Say how many lines in the records contain the string "held", giving the number by itself.

:::::

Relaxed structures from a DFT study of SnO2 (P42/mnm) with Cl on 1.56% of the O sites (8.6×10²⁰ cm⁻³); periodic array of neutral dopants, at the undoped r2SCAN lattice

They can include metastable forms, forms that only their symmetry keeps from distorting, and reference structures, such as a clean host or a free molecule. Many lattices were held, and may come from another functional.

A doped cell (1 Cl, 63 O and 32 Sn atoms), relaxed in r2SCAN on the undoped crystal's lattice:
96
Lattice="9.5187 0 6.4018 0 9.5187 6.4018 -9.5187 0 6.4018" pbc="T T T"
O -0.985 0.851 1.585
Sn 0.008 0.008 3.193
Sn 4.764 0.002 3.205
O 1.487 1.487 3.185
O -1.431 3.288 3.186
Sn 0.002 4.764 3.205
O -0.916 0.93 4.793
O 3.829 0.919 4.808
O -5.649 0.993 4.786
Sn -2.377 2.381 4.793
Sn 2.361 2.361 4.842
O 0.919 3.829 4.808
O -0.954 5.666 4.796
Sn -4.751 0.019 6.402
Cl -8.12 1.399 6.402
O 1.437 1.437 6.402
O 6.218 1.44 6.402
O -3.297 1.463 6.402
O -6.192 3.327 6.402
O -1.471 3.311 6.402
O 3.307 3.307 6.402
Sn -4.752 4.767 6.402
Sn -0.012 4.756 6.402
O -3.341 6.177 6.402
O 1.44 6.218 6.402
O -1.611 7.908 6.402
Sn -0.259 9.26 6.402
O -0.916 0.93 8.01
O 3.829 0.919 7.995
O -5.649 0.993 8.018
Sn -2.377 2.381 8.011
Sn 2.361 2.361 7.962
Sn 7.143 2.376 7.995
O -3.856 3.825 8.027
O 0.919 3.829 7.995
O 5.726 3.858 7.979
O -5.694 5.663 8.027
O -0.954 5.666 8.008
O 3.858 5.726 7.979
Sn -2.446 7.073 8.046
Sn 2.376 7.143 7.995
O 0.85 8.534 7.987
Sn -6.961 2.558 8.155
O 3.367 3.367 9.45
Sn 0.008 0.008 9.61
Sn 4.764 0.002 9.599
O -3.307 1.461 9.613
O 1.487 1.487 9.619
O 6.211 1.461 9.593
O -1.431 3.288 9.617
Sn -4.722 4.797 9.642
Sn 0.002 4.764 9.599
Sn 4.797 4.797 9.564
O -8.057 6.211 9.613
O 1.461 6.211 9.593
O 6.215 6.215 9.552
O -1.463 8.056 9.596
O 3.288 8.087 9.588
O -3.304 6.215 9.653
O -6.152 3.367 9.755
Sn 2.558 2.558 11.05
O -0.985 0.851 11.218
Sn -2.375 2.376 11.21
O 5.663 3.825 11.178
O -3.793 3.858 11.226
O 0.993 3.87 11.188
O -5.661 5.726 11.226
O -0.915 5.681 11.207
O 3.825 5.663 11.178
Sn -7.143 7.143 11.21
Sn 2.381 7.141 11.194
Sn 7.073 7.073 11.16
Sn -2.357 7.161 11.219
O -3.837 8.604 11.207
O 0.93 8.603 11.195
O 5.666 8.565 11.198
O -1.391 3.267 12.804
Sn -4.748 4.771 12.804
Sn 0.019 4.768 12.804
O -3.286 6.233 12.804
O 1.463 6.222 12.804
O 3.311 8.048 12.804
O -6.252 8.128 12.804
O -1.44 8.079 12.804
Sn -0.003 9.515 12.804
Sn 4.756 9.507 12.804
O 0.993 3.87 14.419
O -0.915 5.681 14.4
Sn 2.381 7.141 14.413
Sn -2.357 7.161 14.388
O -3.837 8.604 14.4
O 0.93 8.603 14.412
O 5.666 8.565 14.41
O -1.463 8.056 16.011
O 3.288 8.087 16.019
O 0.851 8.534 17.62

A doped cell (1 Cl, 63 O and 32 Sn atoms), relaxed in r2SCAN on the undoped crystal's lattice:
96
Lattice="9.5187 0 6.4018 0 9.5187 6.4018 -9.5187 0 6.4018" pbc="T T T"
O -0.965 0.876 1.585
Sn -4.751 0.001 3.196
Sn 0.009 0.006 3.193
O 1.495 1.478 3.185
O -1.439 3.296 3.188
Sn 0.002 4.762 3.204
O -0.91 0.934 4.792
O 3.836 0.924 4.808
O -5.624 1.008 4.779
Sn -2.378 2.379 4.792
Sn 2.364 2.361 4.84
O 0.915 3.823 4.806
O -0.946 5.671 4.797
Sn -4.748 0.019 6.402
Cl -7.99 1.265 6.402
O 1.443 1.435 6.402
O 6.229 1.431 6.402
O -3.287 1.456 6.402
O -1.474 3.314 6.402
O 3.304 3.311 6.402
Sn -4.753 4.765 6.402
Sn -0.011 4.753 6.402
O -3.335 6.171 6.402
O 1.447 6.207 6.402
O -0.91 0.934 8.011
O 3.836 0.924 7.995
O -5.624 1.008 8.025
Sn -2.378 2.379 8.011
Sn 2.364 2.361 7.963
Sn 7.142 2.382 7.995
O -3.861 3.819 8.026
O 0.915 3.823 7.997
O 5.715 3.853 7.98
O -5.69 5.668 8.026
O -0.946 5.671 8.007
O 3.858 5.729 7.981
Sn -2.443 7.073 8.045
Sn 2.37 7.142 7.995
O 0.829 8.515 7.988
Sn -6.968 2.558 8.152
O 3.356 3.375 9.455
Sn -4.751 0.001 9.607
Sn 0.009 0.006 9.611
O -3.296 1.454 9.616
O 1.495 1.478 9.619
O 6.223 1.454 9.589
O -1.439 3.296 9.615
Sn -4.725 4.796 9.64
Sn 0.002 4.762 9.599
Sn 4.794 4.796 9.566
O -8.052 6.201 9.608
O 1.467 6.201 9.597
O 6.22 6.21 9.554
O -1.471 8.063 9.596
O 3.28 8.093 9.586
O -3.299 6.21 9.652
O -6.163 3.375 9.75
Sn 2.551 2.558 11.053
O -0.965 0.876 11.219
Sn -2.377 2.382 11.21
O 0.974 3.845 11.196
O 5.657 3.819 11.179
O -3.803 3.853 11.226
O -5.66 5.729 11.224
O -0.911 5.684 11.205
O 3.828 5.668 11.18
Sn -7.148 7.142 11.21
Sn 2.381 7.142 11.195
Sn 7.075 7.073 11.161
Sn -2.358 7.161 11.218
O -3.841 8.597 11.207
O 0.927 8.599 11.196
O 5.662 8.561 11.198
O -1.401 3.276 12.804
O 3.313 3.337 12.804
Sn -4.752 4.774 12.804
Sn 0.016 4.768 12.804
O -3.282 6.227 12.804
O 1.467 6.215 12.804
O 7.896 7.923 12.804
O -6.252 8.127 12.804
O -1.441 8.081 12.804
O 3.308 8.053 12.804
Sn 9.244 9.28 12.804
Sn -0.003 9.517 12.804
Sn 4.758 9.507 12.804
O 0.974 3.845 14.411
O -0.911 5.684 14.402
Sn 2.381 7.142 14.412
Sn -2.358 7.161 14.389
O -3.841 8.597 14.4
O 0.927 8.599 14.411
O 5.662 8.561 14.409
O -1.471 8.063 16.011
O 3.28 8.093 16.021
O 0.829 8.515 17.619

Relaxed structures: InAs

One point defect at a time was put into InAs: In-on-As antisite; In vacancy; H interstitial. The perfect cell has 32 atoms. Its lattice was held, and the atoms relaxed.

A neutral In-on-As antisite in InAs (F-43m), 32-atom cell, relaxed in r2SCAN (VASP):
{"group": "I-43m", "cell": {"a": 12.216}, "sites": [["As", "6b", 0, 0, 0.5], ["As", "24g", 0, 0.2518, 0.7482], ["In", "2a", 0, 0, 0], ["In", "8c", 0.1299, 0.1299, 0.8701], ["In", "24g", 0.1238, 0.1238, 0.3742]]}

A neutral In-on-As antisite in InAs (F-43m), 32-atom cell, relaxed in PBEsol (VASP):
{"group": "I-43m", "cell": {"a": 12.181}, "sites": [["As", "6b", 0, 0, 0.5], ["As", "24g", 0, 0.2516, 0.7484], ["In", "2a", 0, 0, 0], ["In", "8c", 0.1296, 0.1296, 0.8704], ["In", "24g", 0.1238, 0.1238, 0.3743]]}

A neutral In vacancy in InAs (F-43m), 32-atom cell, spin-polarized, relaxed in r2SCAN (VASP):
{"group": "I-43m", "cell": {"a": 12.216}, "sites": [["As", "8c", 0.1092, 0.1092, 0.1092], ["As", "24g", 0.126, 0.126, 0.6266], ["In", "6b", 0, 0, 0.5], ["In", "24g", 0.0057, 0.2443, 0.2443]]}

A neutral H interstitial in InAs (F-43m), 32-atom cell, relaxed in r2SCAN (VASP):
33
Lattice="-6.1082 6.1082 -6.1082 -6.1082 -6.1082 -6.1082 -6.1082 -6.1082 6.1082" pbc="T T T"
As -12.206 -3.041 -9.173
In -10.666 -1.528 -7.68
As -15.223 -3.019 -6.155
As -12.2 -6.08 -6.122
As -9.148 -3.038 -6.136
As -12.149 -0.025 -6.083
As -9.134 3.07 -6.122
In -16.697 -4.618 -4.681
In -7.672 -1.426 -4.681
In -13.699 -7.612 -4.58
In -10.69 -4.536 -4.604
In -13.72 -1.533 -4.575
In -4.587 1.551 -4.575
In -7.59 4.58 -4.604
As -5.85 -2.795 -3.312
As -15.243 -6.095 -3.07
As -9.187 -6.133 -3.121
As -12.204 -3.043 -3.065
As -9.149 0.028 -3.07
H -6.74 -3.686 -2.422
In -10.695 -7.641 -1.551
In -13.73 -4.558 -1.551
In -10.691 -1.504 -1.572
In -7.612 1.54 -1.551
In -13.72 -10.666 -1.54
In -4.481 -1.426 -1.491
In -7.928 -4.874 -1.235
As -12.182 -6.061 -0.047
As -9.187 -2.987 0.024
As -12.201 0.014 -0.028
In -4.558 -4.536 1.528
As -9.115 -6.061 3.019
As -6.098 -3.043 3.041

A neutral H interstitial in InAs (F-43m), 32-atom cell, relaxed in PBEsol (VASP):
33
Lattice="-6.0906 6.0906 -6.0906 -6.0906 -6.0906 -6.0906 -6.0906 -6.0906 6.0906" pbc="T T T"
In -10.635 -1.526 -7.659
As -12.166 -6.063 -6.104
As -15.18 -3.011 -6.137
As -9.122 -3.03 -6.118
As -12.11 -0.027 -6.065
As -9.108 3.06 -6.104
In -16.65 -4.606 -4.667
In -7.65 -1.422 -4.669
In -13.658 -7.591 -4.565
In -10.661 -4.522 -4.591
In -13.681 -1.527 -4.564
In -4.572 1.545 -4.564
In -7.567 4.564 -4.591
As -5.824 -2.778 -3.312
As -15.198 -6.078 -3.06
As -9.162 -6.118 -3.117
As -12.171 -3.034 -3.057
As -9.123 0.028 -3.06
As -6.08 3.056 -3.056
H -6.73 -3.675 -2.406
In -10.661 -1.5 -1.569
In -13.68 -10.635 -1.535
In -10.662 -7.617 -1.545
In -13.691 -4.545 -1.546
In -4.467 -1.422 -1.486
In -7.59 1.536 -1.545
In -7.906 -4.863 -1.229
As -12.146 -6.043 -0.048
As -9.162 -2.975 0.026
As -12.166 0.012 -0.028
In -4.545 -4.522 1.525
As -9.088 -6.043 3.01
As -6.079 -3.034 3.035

:::::

▸ **Your response**: 2